As shown in Fig. 5, an iron core 32A of the solenoid 32 is slidably arranged, and when the solenoid 32 is turned on, the iron core 32A is pulled into the solenoid 32 (refer to Fig. 7) by a length L. In addition, the iron core 32A when the solenoid 32 is turned off is held in its initial position shown in Fig. 4. Switching of turn-on/off of the solenoid 32 is controlled by a CPU 50 shown in Fig. 11.
As shown in Fig. 6, one ends of the iron core 32A and the link 33 are connected together via a pin 33A or the like. Meanwhile, the other end of the link 33 which constitutes a link mechanism and the connecting wheel 37 fixed to the shaft 34 are connected together via a pin 33B, and the shaft 34 is rotatably arranged in the bracket 40 via the connecting wheel 37. Additionally, the shaft 34 is inserted through a tubular portion 40A of the bracket 40. When the iron core 32A and the link 33 slide, the shaft 34 rotates around its axis.
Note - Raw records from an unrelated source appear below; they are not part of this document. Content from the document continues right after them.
B -2.502 2.889 16.549
N -6.256 3.612 16.549
N -3.753 3.612 16.549
N -1.251 3.612 16.549
B -3.753 5.056 16.549
N -5.005 5.779 16.549
N -2.502 5.779 16.549
B -2.502 7.223 16.549
B -6.254 -5.052 19.852
N -6.254 -3.608 19.854
N -3.751 -3.608 19.855
B -5.003 -2.885 19.854
N -7.505 -1.441 19.856
N -5.003 -1.44 19.855
N -2.5 -1.441 19.853
B -6.254 -0.718 19.854
B -3.751 -0.718 19.854
B -1.249 -0.718 19.853
N -6.253 0.726 19.854
N -3.751 0.726 19.855
N -1.249 0.727 19.852
B -7.505 1.449 19.853
B -5.002 1.449 19.855
B -2.5 1.449 19.855
N -7.505 2.894 19.853
N -5.003 2.893 19.857
N -2.5 2.894 19.856
B -6.254 3.616 19.855
B -3.751 3.616 19.857
B -1.249 3.616 19.855
N -3.751 5.061 19.859
B -5.003 5.783 19.855
B -2.5 5.783 19.855
N -2.5 7.228 19.852
B -6.262 -3.605 23.144
N -5.011 -2.884 23.135
B -5.011 -1.441 23.15
B -2.505 -1.439 23.143
N -6.261 -0.717 23.146
N -1.255 -0.719 23.1
B -6.264 0.728 23.142
B -1.259 0.725 23.123
N -2.508 1.448 23.127
N -7.512 1.452 23.099
B -7.511 2.894 23.129
N -6.262 3.62 23.145
N -1.258 3.615 23.145
B -2.506 7.231 23.127
N -6.262 -5.053 23.156
B -3.76 -3.605 23.153
B -7.51 -1.442 23.162
N -3.759 -0.718 23.163
B -3.758 0.728 23.155
N -5.011 1.45 23.176
B -5.012 2.896 23.178
B -2.507 2.892 23.164
N -3.759 3.616 23.196
B -3.758 5.061 23.182
N -5.008 5.785 23.164
N -2.506 5.784 23.184
N -3.812 -2.739 26.142
N -6.729 -2.013 26.14
N -1.726 -0.569 26.14
N -7.564 0.878 26.139
N -2.554 2.322 26.139
N -5.478 3.043 26.141
Ta -2.164 -2.233 27.079
Ta -5.069 -1.567 27.082
Ta -2.945 0.645 27.081
Ta -5.916 1.379 27.08
Ta -0.911 2.825 27.083
Ta -3.817 3.491 27.075
Ta -6.699 4.254 27.084
Ta -1.695 5.702 27.077
Ta -2.568 8.547 27.083
N -5.894 -4.9 28.358
N -4.642 0.157 28.355
N -3.391 5.213 28.353
Ta -5.471 -3.194 29.534
Ta -3.382 -1.05 29.537
Ta -6.321 -0.324 29.537
Ta -1.317 1.121 29.538
Ta -4.22 1.863 29.532
Ta -7.136 2.561 29.538
Ta -2.131 4.006 29.535
Ta -5.069 4.733 29.536
Ta -2.969 6.918 29.532
N -3.807 -2.736 30.812
N -6.73 -2.012 30.812
N -1.725 -0.568 30.812
N -7.561 0.876 30.813
N -2.557 2.321 30.812
N -5.479 3.045 30.812
Ta -5.06 -1.53 32.079
Ta -2.978 0.631 32.082
Ta -5.893 1.354 32.079
Ta -0.889 2.799 32.079
Ta -3.809 3.526 32.079
Ta -6.731 4.242 32.082
Ta -1.727 5.687 32.082
Ta -4.642 6.411 32.079
Ta -2.558 8.583 32.079
N -5.895 -4.904 33.313
N -4.644 0.153 33.313
N -3.393 5.209 33.313
Ta -5.477 -3.22 34.543
Ta -3.394 -1.053 34.542
Ta -6.313 -0.328 34.541
Ta -1.309 1.117 34.541
Ta -4.226 1.836 34.543
Ta -7.147 2.559 34.542
Ta -2.143 4.003 34.542
Ta -5.062 4.729 34.541
Ta -2.975 6.893 34.543
N -3.811 -2.736 35.809
N -6.73 -2.013 35.807
N -1.725 -0.568 35.807
N -7.565 0.875 35.809
N -2.56 2.32 35.809
N -5.479 3.043 35.807
Ta -5.059 -1.522 37.064
Ta -2.986 0.631 37.064
Ta -5.888 1.349 37.061
Ta -0.884 2.794 37.061
Ta -3.808 3.535 37.064
Ta -6.739 4.243 37.064
Ta -1.734 5.687 37.064
Ta -4.637 6.406 37.061
Ta -2.557 8.591 37.064
N -5.897 -4.902 38.28
N -4.646 0.154 38.28
N -3.394 5.211 38.28
Ta -5.469 -3.179 39.466
Ta -3.366 -1.08 39.465
Ta -6.355 -0.335 39.464
Ta -1.35 1.11 39.464
Ta -4.218 1.877 39.466
Ta -7.119 2.532 39.465
Ta -2.115 3.977 39.465
Ta -5.104 4.721 39.464
Ta -2.967 6.934 39.466

The strained slab of P-31m Ta2N(0001) alone (27 N and 54 Ta atoms), relaxed in r2SCAN+rVV10:
81
Lattice="-2.5023 8.6682 0 -6.2557 -6.5011 0 0 0 26.88" pbc="T T F"
N -3.812 -2.735 6.789
N -6.727 -2.014 6.789
N -1.722 -0.57 6.789
N -7.565 0.876 6.789
N -2.56 2.321 6.789
N -5.476 3.042 6.789
Ta -2.167 -2.23 7.732
Ta -5.068 -1.562 7.732
Ta -2.941 0.645 7.732
Ta -5.92 1.382 7.732
Ta -0.916 2.827 7.732
Ta -3.817 3.495 7.732
Ta -6.694 4.257 7.732
Ta -1.69 5.701 7.732
Ta -2.566 8.551 7.732
N -5.893 -4.897 9.005
N -4.642 0.16 9.005
N -3.391 5.216 9.005
Ta -5.471 -3.193 10.183
Ta -3.381 -1.05 10.187
Ta -6.321 -0.322 10.188
Ta -1.316 1.122 10.188
Ta -4.22 1.863 10.183
Ta -7.135 2.562 10.187
Ta -2.13 4.007 10.187
Ta -5.07 4.734 10.188
Ta -2.969 6.919 10.183
N -3.808 -2.734 11.463
N -6.729 -2.01 11.463
N -1.724 -0.566 11.463
N -7.561 0.878 11.463
N -2.557 2.322 11.463
N -5.478 3.046 11.463
Ta -5.06 -1.528 12.73
Ta -2.978 0.632 12.733
Ta -5.893 1.356 12.73
Ta -0.888 2.801 12.73
Ta -3.808 3.528 12.73
Ta -6.731 4.244 12.733
Ta -1.726 5.689 12.733
Ta -4.641 6.412 12.73
Ta -2.557 8.585 12.73
N -5.895 -4.902 13.964
N -4.644 0.154 13.964
N -3.393 5.21 13.964
Ta -5.477 -3.219 15.194
Ta -3.393 -1.052 15.193
Ta -6.313 -0.326 15.191
Ta -1.308 1.118 15.191
Ta -4.226 1.838 15.194
Ta -7.147 2.56 15.193
Ta -2.142 4.005 15.193
Ta -5.062 4.73 15.191
Ta -2.974 6.894 15.194
N -3.811 -2.735 16.46
N -6.729 -2.011 16.458
N -1.725 -0.567 16.458
N -7.564 0.877 16.46
N -2.56 2.322 16.46
N -5.478 3.045 16.458
Ta -5.059 -1.52 17.715
Ta -2.985 0.632 17.715
Ta -5.888 1.351 17.712
Ta -0.883 2.795 17.712
Ta -3.808 3.537 17.715
Ta -6.739 4.244 17.715
Ta -1.734 5.689 17.715
Ta -4.636 6.407 17.712
Ta -2.557 8.593 17.715
N -5.896 -4.901 18.931
N -4.645 0.156 18.931
N -3.394 5.212 18.931
Ta -5.468 -3.177 20.116
Ta -3.366 -1.078 20.116
Ta -6.354 -0.333 20.115
Ta -1.35 1.111 20.115
Ta -4.217 1.879 20.116
Ta -7.119 2.533 20.116
Ta -2.114 3.978 20.116
Ta -5.103 4.723 20.115
Ta -2.966 6.935 20.116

In addition, the shaft 34 has a D-shaped cut portion 34A, which is cut in a D-shape, at its tip.
The shaft 34 which protrudes from the tubular portion 40A of the bracket 40 is inserted into a bearing 35, a hollow pin 38, a coil portion 36A of the spring 36, and the D-shaped cut hole 30A of the stopper lever 30. The stopper lever 30 or the like is prevented from slipping out of the shaft 34 by a stopper 39.
The D-shaped cut portion 34A of the shaft 34 corresponds to the hole 30A of the stopper lever 30, and as the shaft 34 rotates, the stopper lever 30 rotates about the shaft 34. A locking portion 31 which engages an engaging portion 21 of the wire reel 20 is formed in a substantial L shape (refer to Fig. 3) in the stopper lever 30.
The solenoid 32, the shaft 34, and bracket 40 which are shown in Fig. 6 are arranged within the cover 17 shown in Fig. 2 and Fig. 4. That is, the cover 17 is configured by a body cover 17A for covering one side of the binding machine body 1 and a body cover 17B for covering the other side. A space between the body cover 17A and the body cover 17B is substantially hermetically-sealed. The bearing 35 of the shaft 34 is fit and fixed to an opening portion 41, and other members (not shown) are fit to opening portions 42, 43, 44. Thus, a portion between the solenoid 32 and the wire reel 20 is partitioned by the cover 17, and the solenoid 32 and the tubular portion 40A of the bracket 40 is concealed from the wire reel 20.
Additionally, although the tubular portion 40A of the bracket 40 in sliding portions of the shaft 34 which rotates the stopper lever 30 is arranged in an inside of the cover 17 and concealed from an outside, a portion of the sliding portions of the shaft 34 arranged in an outside also concealed by the hollow pin 38 and the bearing 35.
As shown in Fig. 6, a coil portion 36A of the spring 36 is inserted into a coil receptacle 38A of the hollow pin 38, and the spring 36 is supported by the hollow pin 38. As shown in Fig. 3, a hooking portion 36B of the spring 36 is locked to the binding machine body 11, and a hooking portion 36C is locked to the outside of the stopper lever 30 (refer to Fig. 5). Therefore, the spring 36 always biases the stopper lever 30 in the direction (that is, counterclockwise direction) of an arrow shown in Fig. 3.
That is, in the stopper device S, the link mechanism is interposed between the stopper lever 30, and the solenoid 32 which operates the stopper lever 30. Thus, time lag until the brake is actuated becomes larger than that of Fig. 3 of the aforementioned Patent Document 1. In addition, a state at the time of a waiting mode in the stopper device S, i.e., OFF of the solenoid 32 is a state shown in Figs. 1 to 5.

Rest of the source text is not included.